Tuesday, October 12, 2010

Instant polls make me burp

     Dennis K. was one of the more colorful characters I ever worked with, and had a habit of describing something he found odious: "Tube tops on fat women make me burp."
     That's what I think of all these instant polls -- polls in the paper, polls during the ball game, polls on line. They make me burp.
     "Weigh in with your opinion; what do YOU think of the Theory of Relativity?"
     It's not so bad when it's about sports or entertainment. Who's your favorite singer, or who do you think will win the Ravens game. It's all mindless fun.
     But not as mindless as some of the poll results you see about supposedly more serious, certainly more complex issues. "Do you think all members of Congress should be sent home?"  Betcha that one would be nearly unanimous in Fortress Carroll, except of course for Roscoe Bartlett, who is apparently still working on a plan for term limits 26 years after running on that platform.

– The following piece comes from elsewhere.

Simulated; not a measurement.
{"formula": "Pt2NiAl", "space_group": "Fm-3m", "property": "magnetic ground state among collinear orders", "method": {"name": "r²SCAN", "program": "dft", "known_error": "On metals of V to Ni other than oxides and halides in our tests, it told rightly whether a magnet has a net moment or is an antiferromagnet in 82 of 96, made strong magnets' net moments 14% too large on average, and gave moments to 13 of 22 that have no magnetic order. Its competing phases and elements may have used any of our builds. Put on one zero, their energies agreed within 0.13 meV per atom in nine of ten, but about one magnetic run in fifty ended in another state."}, "notes": ["The moments are spins alone, and a site's is that within a sphere whose radius is about 0.4 of its atom's shortest bond.", "The values with spin–orbit coupling rest on a further run, with no atom moved and the spins started along c. All the others leave it out.", "Moments that are too large can reverse the polarisation's sign, as they do in iron.", "In our tests r²SCAN made most magnetic metals' net moments too large, a few by over half. A weak moment can be several times too large, and even a large one may not be real."], "caution": "Some of these results are doubtful; see the notes after them.", "structure": {"cell": {"a": 6.012}, "sites": [["Pt", "8c", 0.25, 0.25, 0.25], ["Ni", "4a", 0, 0, 0], ["Al", "4b", 0.5, 0.5, 0.5]], "relaxed_in": "r²SCAN", "starting_structure": "a calculated one from the Alexandria database"}, "values": {"magnetic_order": "ferromagnetic", "kind_of_order_is_decided_in_this_method": true, "net_moment_μB_per_formula_unit": 0.43, "magnetisation_T": 0.092, "site_moments_μB": {"Pt": -0.03, "Ni": 0.53}, "spin_polarisation_at_fermi_level_percent": -44, "with_spin_orbit": {"sizes_of_spin_moments_μB": {"Ni": 0.5}, "net_spin_moment_μB_per_formula_unit": 0.41}, "without_it_on_the_same_k_points": {"sizes_of_spin_moments_μB": {"Ni": 0.53}, "net_spin_moment_μB_per_formula_unit": 0.42}, "list_of_orders": [{"order": "parallel spins", "energy_meV_per_magnetic_atom": 0}, {"order": "spins opposed in half of the Ni–Ni pairs at 4.25 Å and all at 6.01 Å", "energy_meV_per_magnetic_atom": 3.5}, {"order": "spins opposed in 2/3 of the Ni–Ni pairs at 4.25 Å and 1/3 at 6.01 Å", "energy_meV_per_magnetic_atom": 8.3}, {"order": "spins opposed in 2/3 of the Ni–Ni pairs at 4.25 Å and none at 6.01 Å", "energy_meV_per_magnetic_atom": 9.4}]}, "ground_state": {"method": "r²SCAN", "program": "dft", "energy_above_hull_meV_per_atom": 84}, "notes_on_the_results": {"notes": ["By their coarse meshes of k-points, the list's energies can be several meV off.", "The polarisation is averaged over about 0.1 eV, and is negative since it favours the minority spin.", "The crystal lies 84 meV per atom above another structure of this formula, one from Alexandria in space group P4/mmm.", "This is the lowest state found from five collinear starts. The list's distances and energies, per Ni, are from rougher runs with fewer k-points, on the structure relaxed from parallel spins. With the two compared states relaxed and with the full k-points, the best other state lies 5.4 meV per Ni higher. The list leaves out the state without moments, which lies at +13.1."]}}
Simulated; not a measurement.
{"formula": "BaMn2Sb2", "space_group": "I4/mmm", "property": "sound speeds, the Debye temperature, and rough estimates of the thermal conductivity", "method": {"name": "Christoffel's equation for sound, starting from the crystal as relaxed in r²SCAN+D3", "program": "dft", "run_in": "r²SCAN+D3", "by_quantity": ["Debye temperature, longitudinal speed of sound, transverse speed of sound: r²SCAN+D3, from the elastic constants"], "in_general": "The elastic constants, from strained cells in the ground state's own method, give the speeds and the Debye temperature. Cahill's model gives the conductivity of a glass, and Slack's formula a rough one for the crystal, with no scattering calculated and the anharmonicity guessed from Poisson's ratio. In our test on 51 measured crystals, with r²SCAN's elastic constants, Slack's was typically off by a factor of 2.6, either way. The ground state's own program gives the stresses. Our own scripts fit the elastic constants to them, and apply the published formulas."}, "caution": "Some of these results are doubtful; see the notes after them.", "values": {"longitudinal_sound_speed_of_a_polycrystal_in_km/s": 3.5, "shear_sound_speed_of_a_polycrystal_in_km/s": 1.96, "Debye_mean_of_the_sound_speeds_in_km/s": 2.16, "highest_sound_speed_in_any_direction_in_km/s": 3.82, "lowest_sound_speed_in_any_direction_in_km/s": 1.76, "acoustic_impedance_of_a_polycrystal_in_MRayl": 20.8, "Debye_temperature_from_the_elastic_constants_in_K": 214, "least_lattice_thermal_conductivity_at_300_K_by_Cahill's_model_in_W/(m_K)": 0.44, "lattice_thermal_conductivity_at_300_K_by_Slack's_formula_in_W/(m_K)": 4.0}, "structure": {"cell": {"a": 4.386, "c": 14.247}, "sites": [["Ba", "2a", 0, 0, 0], ["Mn", "4d", 0, 0.5, 0.25], ["Sb", "4e", 0, 0, 0.3644]], "relaxed_in": "r²SCAN+D3", "starting_structure": "a calculated one from the Materials Project"}, "notes_on_the_results": {"notes": ["Sound, from the elastic constants by the DFT code's r²SCAN+D3: in a polycrystal 3.50 km/s lengthwise and 1.96 in shear, from a bulk modulus of 42.4 GPa, a shear modulus of 22.8 GPa and a density of 5.95 g/cm³. Its acoustic impedance is 20.8 MRayl.", "The three waves' speeds in km/s are 3.82, 1.99 and 1.87 along a; 3.15, 1.87 and 1.87 along c. Over all directions they range from 1.76 to 3.82.", "Debye temperature: 214 K, from a mean speed of 2.16 km/s, which is over the single crystal's directions and weights the slowest waves most.", "Cahill's model gives 0.44 W/(m K) at 300 K for the conductivity that its lattice would have as a glass, which is roughly the least that it could have.", "Slack's formula gives 4 W/(m K) at 300 K, for 5 atoms in the primitive cell and a Grüneisen parameter of 1.61, which is only guessed from Poisson's ratio, 0.27. No scattering of phonons was calculated."], "on_the_method": {"caveats": ["D3's coefficients change steeply with this crystal's size, which may have given it a false cell, energy, modulus or magnetic order."]}}, "run_times": {"this_calculation": ["r²SCAN+D3 relaxation in a fixed cell for the elastic constants, 5 runs (5 atoms, 16×16×16 k-mesh, spin-polarised): from 62 s (1 step) to 8.8 min (4 steps) on 16 vCPUs (AMD EPYC), summing to 26 min."]}}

     I can read the question in a poll and tell you in advance what the split will be; the one that appears in the local paper is more laughs than what is left of the comic pages, but there is never any mention as to how many people respond to the thing. Maybe 10? That means that easily 90 percent of Carroll County residents think we should pass a law ending government. But then who would enforce the law?

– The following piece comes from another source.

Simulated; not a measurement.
{"formula": "SrMg2N2", "space_group": "P-3m1", "property": "vacancy", "of": {"defect": "Sr vacancy", "charge": 0}, "method": {"name": "r²SCAN supercell, relaxed in a fixed cell", "program": "dft", "known_error": "In 25 pure metals the vacancy's energy was 0.3 eV from the measured one on average and up to 1.1 eV off, and five vacancies other than O's in compounds with a gap were 0.2 to 1.1 eV too low; no alloy or metallic compound was checked, and of magnetic compounds only two oxides, whose O vacancies were 0.3 and 0.9 eV too high."}, "notes": ["It is in a supercell of 90 atoms that repeats every 10.8 Å.", "In the compound the chemical potential of Sr is at most its element's, and wherever it is lower, the vacancy costs less by as much.", "Only the neutral defect was calculated, though in a crystal with a gap a charged one may cost less.", "The remaining notes are on the crystal's structure and ground state.", "The gap in r²SCAN is typically 20 to 30% too narrow, by our tests."], "caution": "Some of these results are doubtful; see the notes after them.", "structure": {"cell": {"a": 3.612, "c": 6.346}, "sites": [["Sr", "1a", 0, 0, 0], ["Mg", "2d", "1/3", "2/3", 0.3694], ["N", "2d", "1/3", "2/3", 0.7195]], "relaxed_in": "r²SCAN", "starting_structure": "a calculated one from the Materials Project"}, "values": {"formation_energy_with_its_atom_put_in_its_element_eV": 4.87, "the_same_with_no_atom_moved_eV": 6.34, "element_as": "fcc Sr (space group Fm-3m, ferromagnetic in r²SCAN, unlike the real metal; the moments lower that metal by about 8 meV per Sr atom)", "change_of_net_moment_muB": 0.0}, "ground_state": {"method": "r²SCAN", "program": "dft", "energy_above_hull_meV_per_atom": 0, "magnetic_order": "none"}, "notes_on_the_results": {"notes": ["Relaxing moves the nearest atoms: 6 N by 0.13 Å outwards; 6 Mg by 0.16 Å inwards.", "The crystal's gap in r²SCAN is 2.42 eV, and the vacancy leaves 2.0 holes in the valence band or near it. Electrons or holes crowd the band of so small a cell, and an estimate of that, 0.16 eV, has been taken off the energy. Even so, the vacancy's energy can lie 0.5 eV from a lone one's.", "Many real oxides, nitrides and halides trap a hole on one or two anions beside a cation's vacancy, and a functional without exact exchange tends to spread it. So such a vacancy's empty levels may lie much deeper in the gap, and nothing here shows that it is a shallow acceptor.", "A learned potential (PET-OMat) gave DFT its first guess, and found no other low minimum by pushing the atoms around this vacancy. A further starting structure for DFT had a new bond between two of the vacancy's anions. That gave no clearly lower form."]}, "run_times": {"this_property": ["The learned potential PET-OMat, relaxations of a supercell with a vacancy (89 atoms, 1 defect position): 48 s on 16 vCPUs (AMD EPYC).", "r²SCAN relaxation in a fixed cell, 3 runs (9 k-points): from 17 s (90 atoms, 4 steps) to 60 s (89 atoms, 10 steps) on 16 vCPUs (AMD EPYC), summing to 95 s.", "r²SCAN single point, 6 runs (89 atoms): from 12 s (9 k-points) to 64 s (9 k-points, spin-polarised) on 16 vCPUs (AMD EPYC), summing to 3.4 min.", "r²SCAN single point, 2 runs (5 atoms): 6 s (162 k-points) and 7 s (324 k-points) on 4 vCPUs (Intel Xeon 6975P-C).", "Together these used 94 vCPU-minutes.", "Its runs, timed or not, include those on the perfect crystal, but not any shared ones behind its element's energy."]}}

     Oh, yeah; I forgot. The sheriff, deemed by the constitutionalists as possessing the most power in the county, state, country and maybe the universe. I can't find that in my copy of the constitution, but maybe they have kind of their own King James version or something. Hey, it's almost a free country.
     I have lost some faith in the value of local instant polls, and by that I mean anything you can do on line, ever since I saw an email from a motivated activist during one particularly hot debate on public policy.
     Send this to everyone on your email list, the writer implored. Vote on line as often as you can, go back every day and stack the vote.
     The rationale for his ballot stuffing admonition was that it was a good way to let the politicians know what The People are thinking.  Or at least fifteen or twenty of them, times the number of votes that they cast per day. How useful.
     What they're really doing, of course, is trying to convince the unsuspecting masses that the popular opinion is thus and so. Seems to work, too, all too often.
     What really makes be burp is when the news media picks up on such sloppy poll results and writes a news story about it, or -- worse -- an editorial.
     But that's a different posting.